The Cavalry Twill - All You Need Is Love

Label: MGM
Year of Release: 1967

Another Beatles cover for your delectation, good readers, except unlike most Beatles covers this does actually attempt to shake the original arrangement up a bit to create something fresh-sounding.  This version of "All You Need Is Love" is an instrumental which attempts to outdo George Martin in terms of ambitious arrangements, adding frills and flourishes along the way which in places make the original tune reasonably hard to recognise if you're only half-listening.  For all that, however, it still manages to poke its head through all the tinsel when it comes to the chorus, and given that "All You Need Is Love" was never the finest Beatles single in my book - the "event" of the live global satellite broadcast overshadowing the rather basic tune - it's an easy track to take liberties with.

This was almost certainly a one-off studio experiment with leanings towards the easy listening market, and so far as I can ascertain The Cavalry Twill didn't release anything else, or at least not under that name.  It would seem that Neil Levenson was heavily involved in this - he is credited for production work and the gentle song "The Girl" on the flip.  He was a songwriter based in the USA who is perhaps best known for penning the song "Denise" for his group Randy and the Rainbows, which later became a huge hit for Blondie under the title "Denis".  This really is just a tiny footnote in his discography next to that effort.

4 April 2013

Willy Zango And The Mechanics - Hot Rod/ Goom

Label: Jam
Year of Release: 1973

Sometimes, just sometimes, rock thrills come from the dumbest of places.  For some people that might involve The Ramones thrashing away whilst throwing idiot slogans about the shop, for others that might be primal sixties garage rock, but in truth, the seventies glam rock movement had plenty of slack-jawed brilliance to spare too.

_What this task involves_
Using the record reviews above, give short answers to these:
(a) Which label put out the Cavalry Twill's version of "All You Need Is Love"?
(b) What is the title of the song on the flip side of that single?
(c) In what year was "Hot Rod/ Goom" released?

_Given entries_
# Powder patterns and thermal motion: Cs15Na3Nb2V2AsPO24, polymorph S321

DFT here is VASP in r²SCAN+rVV10.

The nominal charges in Cs15Na3Nb2V2AsPO24 are Cs +1, Na +1, Nb +5, V +5, As +5, P +5 and O -2.

Conventional cell of polymorph S321 at 300 K, from DFT's static cell and the learned potential's expansion by zero-point and thermal motion together
| Space group | a (Å) | b | c | α (°) | β | γ |
| --- | --- | --- | --- | --- | --- | --- |
| P1 | 8.569 | 8.649 | 14.669 | 73.2 | 89.5 | 90.1 |

Its highest X-ray peaks from 2θ = 3.1° to 70°, simulated for a wavelength of 1.5406 Å and lines 0.12° wide, each given by the reflection that adds the most at its top, and how far the learned potential's own cell would shift that
| h k l | d (Å) | 2θ (°) | Peak's height (highest = 100) | Shift in 2θ (°) |
| --- | --- | --- | --- | --- |
| 2 0 3 | 3.175 | 28.08 | 100 | 0.03 |
| 2 0 −3 | 3.146 | 28.35 | 61 | −0.03 |
| −2 2 1 | 3.045 | 29.31 | 98 | −0.03 |
| 3 0 0 | 2.856 | 31.29 | 15 | −0.04 |
| 0 0 6 | 2.340 | 38.44 | 27 | 0.05 |
| 4 −2 2 | 1.783 | 51.18 | 18 | −0.04 |

Mean square displacements in S321 at 300 K, in the learned potential (Å²)
| O | Na | P | V | As | Nb | Cs |
| --- | --- | --- | --- | --- | --- | --- |
| 0.0328 | 0.0246 | 0.0158 | 0.0114 | 0.0116 | 0.0115 | 0.0252 |

Limits and warnings
Texture, absorption, anomalous scattering and diffuse scattering are left out.
With the force constants interpolated between the supercell's own wave vectors, S321 has imaginary modes down to 0.06i THz, which are left out of any sum that meets them. At q = (0, 0, 1/2) in the conventional cell's reciprocal axes, interpolation gives 0.06i THz, and a supercell that holds that wave vector gives 0.28 THz. So that mode is an artefact of the interpolation.
In S321 46% of the rms force at 300 K isn't harmonic, so its values at that temperature and above are rough.
No separate long-range electric term is added to the phonons, so the splitting of longitudinal from transverse optical modes is missing at Γ and rough near it.
# The vibrations of Ce2Zn3Te4F6

The nominal charges in Ce2Zn3Te4F6 are Ce +4, Zn +2, Te -2 and F -1. These are the harmonic vibrations of its low states, in a learned interatomic potential.

## S1, at 0.0 meV/atom

Harmonic phonons, in a supercell of 120 atoms: the mean frequency is 5.46 THz and the highest 12.94 THz.
At the few wave vectors tested for instability, no mode lies below 0.3i THz.
The zero-point energy is 33.8 meV/atom. The vibrational free energy is -22.3 meV/atom at 300 K and -330.9 at 900 K, with entropies of 4.10 and 7.29 k per atom.

The phonon dispersion of S1, the lowest state, and its density of states by element, from finite displacements in a supercell of 960 atoms in the learned potential, with no splitting of longitudinal and transverse optical modes at Γ. No branch is imaginary. The top tenth of the frequency range, which ends near 13.1 THz, is 95% F by kinetic energy, and the lowest 15% of the modes are 53% Te, 25% Zn and 17% Ce.

The lowest optical mode at Γ, in S1: 0.77 THz (26 cm⁻¹). By kinetic energy it is 43% Ce, 30% Te, 15% F and 11% Zn. The arrows give the atoms' displacements, much enlarged and seen along two edges of the cell. Those under 15% of the largest are left out.

The mode at Γ in which Te carries most of the motion, in S1: 3.59 THz (120 cm⁻¹). By kinetic energy it is 77% Te. The arrows give the atoms' displacements, much enlarged and seen along two edges of the cell. Those under 15% of the largest are left out.

The mode at Γ in which Zn carries most of the motion, in S1: 6.21 THz (207 cm⁻¹). By kinetic energy it is 67% Zn and 26% Te. The arrows give the atoms' displacements, much enlarged and seen along two edges of the cell. Those under 15% of the largest are left out.

The highest mode at Γ, in S1: 12.93 THz (431 cm⁻¹). By kinetic energy it is 98% F. The arrows give the atoms' displacements, much enlarged and seen along two edges of the cell. Those under 15% of the largest are left out.

## S2, at +6.1 meV/atom

Harmonic phonons, in a supercell of 120 atoms: the mean frequency is 5.46 THz and the highest 13.03 THz.
At the few wave vectors tested for instability, no mode lies below 0.3i THz.
The zero-point energy is 33.9 meV/atom. The vibrational free energy is -22.6 meV/atom at 300 K and -331.9 at 900 K, with entropies of 4.12 and 7.31 k per atom.

The phonon dispersion of S2, at +6.1 meV/atom, and its density of states by element, from finite displacements in a supercell of 960 atoms in the learned potential, with no splitting of longitudinal and transverse optical modes at Γ. No branch is imaginary by more than 0.1i THz. The top tenth of the frequency range, which ends near 13.2 THz, is 95% F by kinetic energy, and the lowest 15% of the modes are 51% Te, 26% Zn and 18% Ce.

## S3, at +6.8 meV/atom

Harmonic phonons, in a supercell of 120 atoms: the mean frequency is 5.47 THz and the highest 13.00 THz.
At the few wave vectors tested for instability, no mode lies below 0.3i THz.
The zero-point energy is 33.9 meV/atom. The vibrational free energy is -22.6 meV/atom at 300 K and -332.0 at 900 K, with entropies of 4.12 and 7.31 k per atom.

The phonon dispersion of S3, at +6.8 meV/atom, and its density of states by element, from finite displacements in a supercell of 960 atoms in the learned potential, with no splitting of longitudinal and transverse optical modes at Γ. No branch is imaginary by more than 0.1i THz. The top tenth of the frequency range, which ends near 13.2 THz, is 95% F by kinetic energy, and the lowest 15% of the modes are 53% Te, 27% Zn and 16% Ce.
# Thermodynamic integration for Re: CoRe6Au

Its self-consistent runs, the preliminary ones and those for corrections included. Energies and band edges depend on the cutoff and k-points, and different programs and functionals share no zero
| Program | Functional | Cutoff (eV) | Cell | Å³/atom | k-points | Energy (eV) | Pressure (GPa) | Largest force (eV/Å) |
| --- | --- | --- | --- | --- | --- | --- | --- | --- |
| VASP | r2scan+rvv10 | 600 | Re2 | 14.602 | 120 | −107.72821 | 0.216 | 0.0000 |
| VASP | r2scan+rvv10 | 600 | Re16 | 16.156 | 55 | −851.24976 | −5.820 | 5.7697 |
| VASP | r2scan+rvv10 | 600 | Re16 | 14.607 | 37 | −860.62539 | 3.729 | 2.9377 |
| VASP | r2scan+rvv10 | 600 | Re24 | 16.049 | 31 | −1271.59618 | 6.642 | 11.2500 |
| VASP | r2scan+rvv10 | 600 | Re24 | 15.386 | 26 | −1283.62119 | −2.567 | 5.3592 |
| VASP | r2scan+rvv10 | 600 | Re16 | 16.233 | 55 | −851.16678 | −7.468 | 4.8856 |
| VASP | r2scan+rvv10 | 600 | Re16 | 15.708 | 37 | −856.84015 | −12.668 | 2.9664 |
| VASP | r2scan+rvv10 | 600 | Re24 | 15.732 | 31 | −1282.86592 | −8.486 | 5.3663 |
| VASP | r2scan+rvv10 | 600 | Re24 | 15.224 | 26 | −1285.58531 | −1.173 | 4.5928 |
| VASP | r2scan+rvv10 | 600 | Re16 | 16.067 | 55 | −852.97944 | −8.033 | 3.9082 |
| VASP | r2scan+rvv10 | 600 | Re16 | 15.485 | 37 | −857.99459 | −10.134 | 3.7704 |
| VASP | r2scan+rvv10 | 600 | Re24 | 14.948 | 31 | −1289.93286 | −3.798 | 2.3077 |
| VASP | r2scan+rvv10 | 600 | Re24 | 14.804 | 26 | −1287.28855 | 5.583 | 4.7003 |
| VASP | r2scan+rvv10 | 600 | Re16 | 14.928 | 55 | −858.65141 | 1.468 | 3.8037 |
| VASP | r2scan+rvv10 | 600 | Re16 | 16.554 | 37 | −844.81822 | 0.188 | 6.8081 |
| VASP | r2scan+rvv10 | 600 | Re24 | 15.669 | 31 | −1286.34652 | −13.968 | 4.0811 |
| VASP | r2scan+rvv10 | 600 | Re24 | 17.143 | 26 | −1268.64942 | −8.582 | 6.4602 |
| VASP | r2scan+rvv10 | 600 | Re16 | 16.516 | 55 | −847.43362 | 0.546 | 11.2241 |
| VASP | r2scan+rvv10 | 600 | Re16 | 17.971 | 37 | −844.09563 | −12.089 | 4.4028 |

# Thermoelectric transport: AgB3PbF12, polymorph S14

The nominal charges in AgB3PbF12 are Ag +1, B +3, Pb +2 and F -1.

Seebeck coefficient from the bands alone at 300 K, by net doping, for S14 with a gap of 9.38 eV, in μV/K (VASP, r²SCAN without spin–orbit coupling; BoltzTraP2; ± is the largest change with a tenth of the k-points left out)
| State | Carriers | 10¹⁸ per cm³ | 10¹⁹ | 10²⁰ | 10¹⁹, with the rate following the density of states |
| --- | --- | --- | --- | --- | --- |
| S14 | holes (too heavy for band transport) | +753 | +554 ± 1 | +355 | +522 |
| S14 | electrons | −669 | −471 ± 5 | −277 | −410 |

No power factor or zT
Neither is given for holes and electrons, since their scattering wasn't calculated.

# A search for the voltage window for F1-1: Ba12Mg7Be2As6Cl24

Its self-consistent runs, the preliminary ones and those for corrections included. Energies and band edges depend on the cutoff and k-points, and different programs and functionals share no zero
| Program | Functional | Cutoff (eV) | Cell | Å³/atom | k-points | Energy (eV) | Pressure (GPa) | Largest force (eV/Å) |
| --- | --- | --- | --- | --- | --- | --- | --- | --- |
| VASP | r2scan+rvv10 (spin) | 500 | Mg24As16 | 23.670 | 3 | −356.75130 |  | 0.0248 |
| VASP | r2scan+rvv10 | 600 | Mg24As16 | 23.324 | 3 | −356.80963 | 0.010 | 0.0025 |
| VASP | r2scan+rvv10 | 600 | Mg24As16 | 23.324 | 4 | −356.83126 | 0.024 | 0.0031 |
| VASP | r2scan+rvv10 (spin) | 500 | Ba4Cl8 | 29.701 | 8 | −191.42531 |  | 0.0569 |
| VASP | r2scan+rvv10 | 600 | Ba4Cl8 | 28.907 | 6 | −191.47069 | 0.034 | 0.0091 |
| VASP | r2scan+rvv10 | 600 | Ba4Cl8 | 28.907 | 18 | −191.47476 | 0.089 | 0.0081 |
| VASP | r2scan+rvv10 (spin) | 500 | Mg1Be2As2 | 15.918 | 12 | −43.49693 |  | 0.1117 |
| VASP | r2scan+rvv10 | 600 | Mg1Be2As2 | 15.760 | 12 | −43.50403 | −0.032 | 0.0061 |
| VASP | r2scan+rvv10 | 600 | Mg1Be2As2 | 15.760 | 38 | −43.55583 | −0.034 | 0.0327 |
| VASP | r2scan+rvv10 (spin) | 500 | Ba2Mg26 | 26.075 | 3 | −159.50221 |  | 0.1480 |
| VASP | r2scan+rvv10 | 600 | Ba2Mg26 | 25.643 | 3 | −160.47214 | −0.006 | 0.0129 |
| VASP | r2scan+rvv10 | 600 | Ba2Mg26 | 25.643 | 8 | −160.75214 | 0.075 | 0.0541 |
| VASP | r2scan+rvv10 (spin) | 500 | Mg2Be26 | 9.191 | 4 | −120.65000 |  | 0.1047 |
| VASP | r2scan+rvv10 | 600 | Mg2Be26 | 9.182 | 4 | −120.66402 | 0.081 | 0.0067 |
| VASP | r2scan+rvv10 | 600 | Mg2Be26 | 9.182 | 16 | −120.81674 | 0.015 | 0.1064 |
| VASP | r2scan+rvv10 (spin) | 500 | Mg1Cl2 | 23.414 | 10 | −22.14087 |  | 0.0087 |
| VASP | r2scan+rvv10 | 600 | Mg1Cl2 | 22.031 | 8 | −22.15665 | −0.005 | 0.0004 |
| VASP | r2scan+rvv10 | 600 | Mg1Cl2 | 22.031 | 40 | −22.15685 | 0.071 | 0.0010 |
| VASP | r2scan+rvv10 (spin) | 500 | Be8As16 | 19.046 | 6 | −269.17155 |  | 0.0756 |
| VASP | r2scan+rvv10 | 600 | Be8As16 | 18.763 | 6 | −269.21023 | −0.010 | 0.0091 |
| VASP | r2scan+rvv10 | 600 | Be8As16 | 18.763 | 17 | −269.23200 | −0.027 | 0.0287 |

# An interface by DFT for S4: Sr2HSN

Its self-consistent runs, the preliminary ones and those for corrections included. Energies and band edges depend on the cutoff and k-points, and different programs and functionals share no zero. A gap that is reported also takes in k-points off these meshes
| Program | Functional | Cutoff (eV) | Cell | Å³/atom | k-points | Energy (eV) | Band edges on its mesh (eV) | Pressure (GPa) | Largest force (eV/Å) |
| --- | --- | --- | --- | --- | --- | --- | --- | --- | --- |
| Our DFT code | r2scan | 500 | Sr4N2H2S2 | 19.283 | 16 | −16848.31684 | 6.2751 9.1963 | 0.491 | 0.0985 |
| Our DFT code | r2scan | 500 | Sr4N2H2S2 | 19.489 | 16 | −16848.32259 | 6.1746 9.0942 | −0.002 | 0.0047 |
| Our DFT code | r2scan | 500 | Sr4N2H2S2 | 19.489 | 45 | −16848.32324 | 6.1746 9.0942 | −0.002 | 0.0056 |
| Our DFT code | r2scan | 500 | Na1Cl1 | 22.188 | 16 | −2576.32741 | 0.7589 6.7013 | −0.174 | 0.0000 |
| Our DFT code | r2scan | 500 | Na1Cl1 | 22.046 | 16 | −2576.32755 | 0.8084 6.7779 | −0.000 | 0.0000 |
| Our DFT code | r2scan | 500 | Na1Cl1 | 22.046 | 45 | −2576.32757 | 0.8083 6.7778 | −0.001 | 0.0000 |
| Our DFT code | r2scan | 500 | Cl4Na4 | 45.665 | 6 | −10304.91751 | −3.2526 2.6640 | −0.272 | 0.0094 |
| Our DFT code | r2scan | 500 | Cl4Na4 | 45.665 | 10 | −10304.91774 | −3.2528 2.6640 | −0.273 | 0.0094 |
| Our DFT code | r2scan | 500 | Na1Cl1 | 22.046 | 97 | −2576.32757 | 0.8083 6.7778 | −0.001 | 0.0000 |
| Our DFT code | r2scan | 500 | H8Sr16S8N8 | 42.099 | 4 | −67389.79422 | 0.9409 3.3889 | −0.538 | 0.0210 |
| Our DFT code | r2scan | 500 | H8Sr16S8N8 | 42.099 | 6 | −67389.80950 | 0.9402 3.3887 | −0.542 | 0.0204 |
| Our DFT code | r2scan | 500 | Sr4N2H2S2 | 19.489 | 30 | −16848.32255 | 6.1747 9.0942 | −0.001 | 0.0051 |
| Our DFT code | r2scan | 500 | H8Sr16S8N8 | 38.638 | 4 | −67389.34791 | 1.4260 3.8219 | 1.370 | 0.0088 |
| Our DFT code | r2scan | 500 | Cl16Na16H8Sr16S8N8 | 31.874 | 4 | −108610.76158 | 2.2251 4.6678 | 0.925 | 0.0490 |
| Our DFT code | r2scan | 500 | Cl16Na16H8Sr16S8N8 | 31.874 | 8 | −108610.79368 | 2.2241 4.6676 | 0.919 | 0.0490 |
| Our DFT code | r2scan | 500 | Cl16Na16 | 71.718 | 6 | −41219.67121 | −4.6329 1.2866 | −0.174 | 0.0087 |
| Our DFT code | r2scan | 500 | H8Sr16S8N8 | 57.374 | 6 | −67389.38145 | −0.2274 2.1734 | 0.917 | 0.0142 |

# Thermal expansion and heat capacity: BeXe5Cl12, polymorph S2

The nominal charges in BeXe5Cl12 are Be +2, Xe +2 and Cl -1.

The phonons here are calculated in the learned interatomic potential that was used for the structure search.

## Polymorph S2

The structure (P1, 36 atoms) was taken from DFT and relaxed again in the learned potential, since phonons need a structure at rest in the forces that are used. Its volume went from 35.432 to 36.494 Å³ per atom, a change of 3.0%, and the furthest that an atom moved within the cell was 0.497 Å. The conventional cell is then a = 5.180, b = 14.396 and c = 18.206 Å, with α = 101.1°, β = 93.8° and γ = 97.9°.

The force constants come from moving each of the 36 atoms of the primitive cell by ±0.02 Å along three axes, in a supercell of 1188 atoms whose shortest repeat is 36.9 Å. On a mesh of 16×6×4 wave vectors, which avoids Γ, the frequencies reach 21.61 THz and average 4.06 THz. The lowest is 0.07 THz, so none is imaginary.

The harmonic modes give the following.

| T (K) | Heat capacity at a fixed cell (J/(K mol of atoms)) | Vibrational entropy (J/(K mol of atoms)) |
| --- | --- | --- |
| 50 | 16.60 | 17.86 |
| 100 | 19.55 | 30.50 |
| 150 | 20.84 | 38.68 |
| 200 | 21.80 | 44.82 |
| 250 | 22.53 | 49.76 |
| 300 | 23.07 | 53.92 |
| 350 | 23.46 | 57.51 |
| 400 | 23.75 | 60.66 |
| 450 | 23.96 | 63.47 |
| 500 | 24.13 | 66.01 |
| 600 | 24.35 | 70.43 |
| 700 | 24.50 | 74.19 |
| 800 | 24.60 | 77.47 |
| 900 | 24.67 | 80.37 |
| 1000 | 24.72 | 82.97 |

As a test, six supercells were drawn from the harmonic phonons' own distribution of displacements, with zero-point motion. This is the rms force that the harmonic constants miss in them, as a share of the whole, at the first of 100, 300 and 600 K where it passes 40%. The test's supercell is smaller than the phonons', and has harmonic constants of its own. A large share need not shift an element's mean frequency much.

| T (K) | All atoms of S2 | Be | Cl | Xe |
| --- | --- | --- | --- | --- |
| 100 | 58% | 25% | 61% | 47% |

Polymorph S2's thermal expansion couldn't be calculated. To first order, warming to 300 K would strain it by 4.0% in the mean and 7.5% along one direction, and that theory is used only up to 1.7% and 3%. On the 16×6×4 mesh that gives the expansion, which can miss softer modes between its points, its lowest interpolated branch reaches 0.07 THz, and so soft a branch can make the strains from warming far too large. For these phonons DFT's structure of S2 was relaxed afresh in the learned potential, which changed it by 3.0% in volume and up to 0.50 Å in an atom's place. The phonons are those of the result, which can differ from the search's structure too. In S2 58% of the rms force at 100 K isn't harmonic, so its values at that temperature and above are rough. No separate long-range electric term is added to the phonons, so the splitting of longitudinal from transverse optical modes is missing at Γ and rough near it. Values above room temperature assume that the phase survives.

# A swap for F3-1: KRbTlV3Cl9

Its self-consistent runs, the preliminary ones and those for corrections included. Energies and band edges depend on the cutoff and k-points, and different programs and functionals share no zero. A gap that is reported also takes in k-points off these meshes
| Program | Functional | Cutoff (eV) | Cell | Å³/atom | k-points | Energy (eV) | Band edges on its mesh (eV) | Pressure (GPa) | Largest force (eV/Å) |
| --- | --- | --- | --- | --- | --- | --- | --- | --- | --- |
| Our DFT code | r2scan+rvv10 (spin) | 500 | Rb2K2Tl2V6Cl18 | 24.949 | 8 | −69591.32295 | 5.6225 8.0904 | −0.655 | 0.0303 |
| Our DFT code | r2scan+rvv10 (spin) | 500 | Rb2K2Tl2V6Cl18 | 24.327 | 8 | −69591.49869 | 5.9510 8.3409 | −0.001 | 0.0011 |
| Our DFT code | r2scan+rvv10 (spin) | 500 | Rb2K2Tl2V6Cl18 | 24.327 | 34 | −69591.49887 | 5.9510 8.2871 | −0.001 | 0.0011 |
| Our DFT code | r2scan+rvv10 (spin) | 500 | Rb4Tl4K4V12Cl36 | 24.327 | 4 | −139182.98421 | 5.9311 8.2773 | 0.005 | 0.0224 |
| Our DFT code | r2scan+rvv10 (spin) | 500 | Tl4Rb4K4V12Cl36 | 24.327 | 4 | −139182.98373 | 5.9333 8.2582 | −0.002 | 0.0184 |
| Our DFT code | r2scan+rvv10 (spin) | 500 | Rb4K4Tl4V12Cl36 | 24.327 | 4 | −139182.94814 | 5.9384 8.2886 | 0.015 | 0.0084 |
| Our DFT code | r2scan+rvv10 (spin) | 500 | Rb2K2Tl2V6Cl18 | 24.327 | 19 | −69591.49884 | 5.9417 8.2908 | −0.001 | 0.0011 |
| Our DFT code | r2scan+rvv10 (spin) | 500 | Rb2K2Tl2V6Cl18 | 24.327 | 34 | −69591.49887 | 5.9510 8.2871 |  |  |
| Our DFT code | r2scan+rvv10 (spin) | 500 | Rb2K2Tl2V6Cl18 | 24.327 | 7 | −69591.49914 | 5.9305 8.2907 | −0.002 | 0.0011 |
| Our DFT code | r2scan+rvv10 (spin) | 500 | Rb4Tl4K4V12Cl36 | 24.327 | 10 | −139182.98515 | 5.9424 8.2773 | 0.004 | 0.0224 |
| Our DFT code | r2scan+rvv10 (spin) | 500 | Tl4Rb4K4V12Cl36 | 24.327 | 10 | −139182.98434 | 5.9429 8.2583 | −0.002 | 0.0185 |
| Our DFT code | r2scan+rvv10 (spin) | 500 | Rb4K4Tl4V12Cl36 | 24.327 | 10 | −139182.94749 | 5.9478 8.2887 | 0.016 | 0.0084 |
| Our DFT code | r2scan+rvv10 (spin) | 500 | Rb4K4Tl4V12Cl36 | 24.327 | 4 | −139182.99827 | 5.9305 8.2907 | −0.001 | 0.0031 |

_Solution for this problem_
(a) MGM
(b) "The Girl"
(c) 1973